When creating a schedule, one of the first things a project manager must realize is that projects are not carried out in isolation. Bad things can happen to good projects. That said, you should anticipate problems and obstacles and factor in buffer time for the instances where the project could be derailed. Project tasks are more commonly underestimated than overestimated, so adding a reasonable amount of time to a specific activity or milestone is acceptable.
There are no set rules or procedures for estimating activity durations. Estimating is not a science, but rather an educated guess. You might be asked for a ball-park timeline, a high level budget plan timeline, or a firm project schedule. Regardless of the use or formality of the estimate, the nine tips listed below will help you increase your estimating ability today.

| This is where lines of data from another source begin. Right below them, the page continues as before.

Calculated properties

PET-MAD-S 1.6 (machine-learned potential) run on FePSe (space group P21/c), Te substituting for P, 1 in 12 finished: substitutional energy = 1.0 eV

Within DFT-PBE, a neutral As interstitial in In3PAs2 [I-4m2] (under -1.5% of biaxial strain in the (001) plane, 30-atom cell, from the pure elements) (remark: doubtful: it includes the strain energy of another functional's geometry) is found to have a ΔEf of 3.03 eV.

DFT results

r²SCAN run on Mn2Co3Ge in Cmmm finished: volume dependence of the magnetic moment, ∂ln m/∂ln V = 0.74, bulk modulus −V(∂P/∂V) = 178 GPa
r2SCAN+U+rVV10 run on MnRb₃Cl₇ in P4/mbm finished: in-plane (ab) electron effective mass = 43 m0, me* along c = 1.1 m0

r2SCAN+rVV10 run on monoclinic YPaSe4 (No. 12), evaluated at temperature T = 600 K finished: phonon frequency below which 50% of the heat is carried = 35 cm⁻¹, phonon frequency below which 90% of the heat is carried = 94 cm⁻¹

Computed values

Crystal; Space group; Functional; Enthalpy of formation [eV atom⁻¹]
monoclinic TaGeAs; C2/m, monoclinic; r²SCAN; -0.29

Computed values

Compound  Symmetry  Case  Method  Electron effective mass [electron masses]
Ag2WSe4  I-42m  2D slab, thickness 1 layer  HISS  1.82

1. Li2Si2O5 [Pbcm]: r²SCAN shear modulus of elasticity 42 GPa, E 106 GPa [measured: Li2Si2O5 (Ccc2): Young's modulus 122 GPa (polycrystal, 295 K, ultrasonic resonance); Li2Si2O5 (amorphous): shear modulus 30 GPa]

1. Document Assumptions and Factors
Document all assumptions and factors that went into creating the estimate. This will allow anyone who views the estimate to be aware of how the number was reached and provides a baseline for the estimate.
2. Add Time for Requirements Gathering
If the project is large, complex, or completely new, ensure you estimate ample time up front for requirements gathering and the estimating process. If there are no experts whom you can ask for help, you will be stuck figuring it out on your own, so allow enough time to work through these initial stages.
3. Set-up Contingency Plans
Set-up contingency plans for critical path items, unanticipated events, and risk. The more you know about potential risks that can affect critical path items, the better. This will help you manage your timelines and estimates upfront.
4. Involve Other People/Resources
Involve as many people as you can in estimating activity durations. Between you, experts, and your resource team, everyone should be happy with and agree upon the time it takes to complete the activities. The more people involved in the estimating process, the more accurate your estimates will be.
5. Avoid Scope Creep
Create an activity list from the work breakdown structure (WBS) and follow it. Once the WBS is complete, and the project is disaggregated into manageable chunks, you can create an activity list that describes each of the tasks that need to be completed during the project. The activity list should include all of the required activities, assumptions, restrictions for each activity, along with the assigned resource. The WBS activity list encompasses the scope of your project and will ensure all tasks are included on the project schedule.
6. Ensure You are Comfortable with the Estimate Provided by Resources
Be aware that people often underestimate activity durations. Underestimation isn’t done intentionally; people simply tend to think it will take less time to complete their tasks than it actually does.
7. Track Actuals for Every Project
Track actual completion times for all projects and tasks. This will allow you to see how accurate your estimates are, and will prove to be an invaluable resource if a similar project arises again.
8. Be Aware of ‘That Time of the Year’
Be cognizant of the time of year during which your project will be carried out. From illnesses during back-to-school, to Christmas season, to summer vacations, there are certain times every year that will almost guarantee resources will be out of the office and unavailable. Make sure you pay attention to this and of your resource pool.
9. Add Required Training Time to Schedule
If training is a prerequisite for gaining appropriate project skills, be sure to include the time for training in your task estimate.
In conclusion, better estimates produce more accurate schedules. Schedules that will instill confidence in the project manager, the project team and that will often define whether a project will succeed or fail. Most importantly, learn from your past mistakes by estimating your way to a more reliable schedule!